How do I transfer data to/ from SPSS and …
SPSS can automatically (using menu or syntax) read / write data from many different formats including SAS, STATA, Excel, Access, ASCII files.
How do I create an index, ID or key variable?
Three situations are discussed:
(Q first situation) I would like to create a new variable (an ID variable) which would number each case in my data, starting with 1 and ending with n, the number of cases in the file. How can I do that?
(A first situation)
- Using syntax:
COMPUTE id=$CASENUM.(If nothing happens, select TRANSFORM>RUN PENDING TRANSFORM)
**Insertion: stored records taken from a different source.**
As4 Mo1 Ta1 W2 (Pmm2, orthorhombic), constrained to the TaW2MoP4 lattice by HSE06 hybrid DFT -> DOS within ~0.2 eV of E_F 0.372 states/eV per atom
Ag1 Cu1 Zr2 (P4mm, tetragonal) by EAM (force field) -> largest normal-mode wavenumber at the simulation cell's Brillouin-zone center 211.4 cm-1
Br1 Cl1 I1 Li3 (Cc, monoclinic) by DFT (PBEsol) -> E_form -1.62 eV per atom
Ba1 Bi2 La1 Pt2 (P-3m1, trigonal) by DFT-LDA -> DOS within ~0.2 eV of E_F 0.486 states/eV per atom
Co1 O2 Sn1 (P63/mmc, hexagonal) by LDA+SOC -> calculated band gap 0.00 eV
SrVNO2 (P4mm) by r2SCAN meta-GGA (remark: doubtful: two programs disagree under PBEsol) -> phonon thermal conductivity along the c-axis at 300 K 4.488 W m⁻¹ K⁻¹
Pt2 Sc1 Sn1 (I4/mmm, tetragonal) by TM -> DOS within ~0.2 eV of E_F 0.500 states/eV per atom, average band velocity magnitude at E_F 6.123 10⁵ m/s
Br4 Hg1 Li2 (I-42m, tetragonal), pressure: 1.5 GPa by DFT-LDA -> ⟨ε_∞⟩ 3.916, isotropically averaged refractive index n(λ → ∞) 1.979, birefringence n_∥ − n_⊥ relative to the optic axis -0.028
Ga5 In1 Sb6 (R3, rhombohedral), (0001) plane strained biaxially by +2% by HSE06 hybrid DFT -> calculated direct gap E_g,dir 0.307 eV, strain energy per atom 8.688 meV/atom, average in-plane stress (tensile positive) 2.564 GPa
C1 Si1 Sn6 (P3m1, trigonal) by r2SCAN meta-GGA -> density ρ 5.513 g cm⁻³, mean nearest-neighbour distance 2.525 Å, a-axis lattice constant 4.279 Å, lattice parameter c 14.29 Å, mean first-shell distance ⟨R⟩ for the Sn site 2.681 Å
H1 Lu1 O1 (R-3m, rhombohedral) by MACE-MPA-0 (machine-learned potential) (remark: without LO-TO splitting) -> highest optical phonon frequency at Γ 1192 cm-1
Mg2 S3 Te1 Zn2 (R3m, rhombohedral), (0001) plane strained biaxially by +1.5% by PBEsol+D3(BJ) -> calculated band gap 0.30 eV
Ca1 Se1 Te1 Y1 (R3m, rhombohedral) by PET-OMat-S (machine-learned potential) -> modulus of rigidity (Hill average) 30.03 GPa, Young's modulus E in the Hill approximation 75.63 GPa, C11 90.42 GPa, C12 26.62 GPa, C13 39.29 GPa, C33 79.61 GPa
Al6 Fe2 Hf1 Os1 Ti2 (Cm, monoclinic) by r2SCAN meta-GGA (remark: doubtful) -> hole effective mass (harmonic mean over directions) 0.735 m₀
Be4 O3 S1 (Amm2, orthorhombic), (001) plane strained biaxially by +1% by HISS -> calculated band gap 5.00 eV
F1 In1 Mo1 O4 (C2/m, monoclinic) by HSE06+BSE -> ground-state direct-exciton binding energy 2.173 eV, E_opt (first bright exciton) 3.838 eV, n at 589 nm including e–h interaction 1.823
CsAgMgTe2 (I-4m2) by B3LYP -> calculated direct gap E_g,dir 2.918 eV
B6 Hf1 Sc2 (P6/mmm, hexagonal) by HSE06 hybrid DFT (remark: without LO-TO splitting) -> highest optical phonon frequency at Γ 837 cm-1
Li2MgZn (Fm-3m) by vdW-DF-cx -> average volume per atom 16.4 Å³ per atom
Hf1 Nb1 P2 (R3m, rhombohedral) by DFT (PBEsol) -> average volume per atom 16.6 Å³ per atom
Cl3 Cs2 I1 Sn1 (I4mm, tetragonal) by DFT (PBEsol) -> C13 6.07 GPa, C33 21.72 GPa, C44 2.39 GPa, ν_H 0.324
Ag2 Cd1 Ge1 Se2 Te2 (C2, monoclinic) by MS0 -> average volume per atom 28.8 Å³ per atom
Co1 Ni3 Pd2 (P3m1, trigonal) by DFT (PBEsol) -> B_0 217 GPa
InAlSb2 (Pmm2) by DFT (PBEsol) -> average volume per atom 31.8 Å³ per atom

First-principles data

Compound	Space group	Functional	net magnetic moment μ [μB/atom]
Co1 Si2 Sn1	Pmmn	DFT (r2SCAN)	0.00
Mn1 Te2 Zr6	P-62m	DFT (r2SCAN)	0.26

- Using the menu: select TRANSFORM>COMPUTE then enter
id in the Target Variable text box and
$casenum in the Numeric Expression text box. Click OK.(If nothing happens, select TRANSFORM>RUN PENDING TRANSFORM)
$CASENUM is a system variable. The easiest method to find the list of all system variables is to open spssbase and search for "$casenum". (Note that pi is not one of the system variable. Use
COMPUTE pi=4*ARTAN(1). to get pi.
(Q second situation) What if I do not have any data in my data file but I would still like to create an ID variable with values between 1 and 10.
(A second situation): This cannot be done using the menu, you need syntax:
- Using syntax:
INPUT PROGRAM. LOOP id=1 TO 10. END CASE. END LOOP. END FILE. END INPUT PROGRAM. LIST.
(Q third situation) I have many cases with the same ID and would like to create a new variable where I would number consecutively those cases (within each ID).
(A third situation): See the syntax "Number consecutive cases within a given ID.sps" in this section.
How do I go about using an alternative syntax editor?
The following zip file and notes were provided by Tom Dierickx (Thanks Tom!) It contains
- Instructions (readme.doc)
- SPSS syntax submitter (tdRunSyntax.exe)
- Template clip library (tdSPSS.tcl)
- Sample keyword list (tdSPSS.syn)
Tom lists the following reasons for using an alternative syntax editor:
Some of the advantages are the following:
1) You can create a "code library" that allows you to maintain/re-use code snippets
2) It has color-coding syntax features
3) It has powerful search-and-replace features (including regular expressions such as finding tabs, etc.)
4) You can have line numbers display in the left margin, making it easier to keep track of where you're at!
5) You can have multiple files open at once with tab selectors at the bottom that allow you to toggle between open documents
6) It has macro capabilities that can record and replay your keystrokes
7) You can setup menu items that run configured tools. For example, I built a small .exe file in VB that takes any selected text and submits it to SPSS. (In essence, just like SPSS's syntax editor).
I could probably think of 101 more reasons, but the moral of the story is that I haven't used the SPSS syntax editor for several months. TextPad is far superior for all of the above reasons and more. In fact, you can use it to code for ANY language - Java, HTML/ASP, C++, etc.
Note that it's also useful to set up a new menu item in SPSS that automatically opens TextPad (with a new, blank .sps document)
I need to reference SPSS in an article I am writing, how should I do that?
The following information is taken from official SPSS FAQ:
For most of our products, you can get the complete product name, version or release number and date of creation from the "About . . ." dialog box that appears under the "Help" menu. For example, if you have SPSS for Windows, you might see this:
SPSS for Windows
Release 10.0.0 (September 1999)
You can then write a bibliographic citation as follows:
SPSS for Windows, Rel. 10.0.0. 1999. Chicago: SPSS Inc.
How can I show, in the table, categories which have *not* been selected by respondents?
For versions earlier than 11.5 see Show empty categories in tables.SPS (2 methods are shown) in this section
For versions 11.5 or over, this option is directly available from syntax of the CTABLES (you'll need Custom Tables module licensed).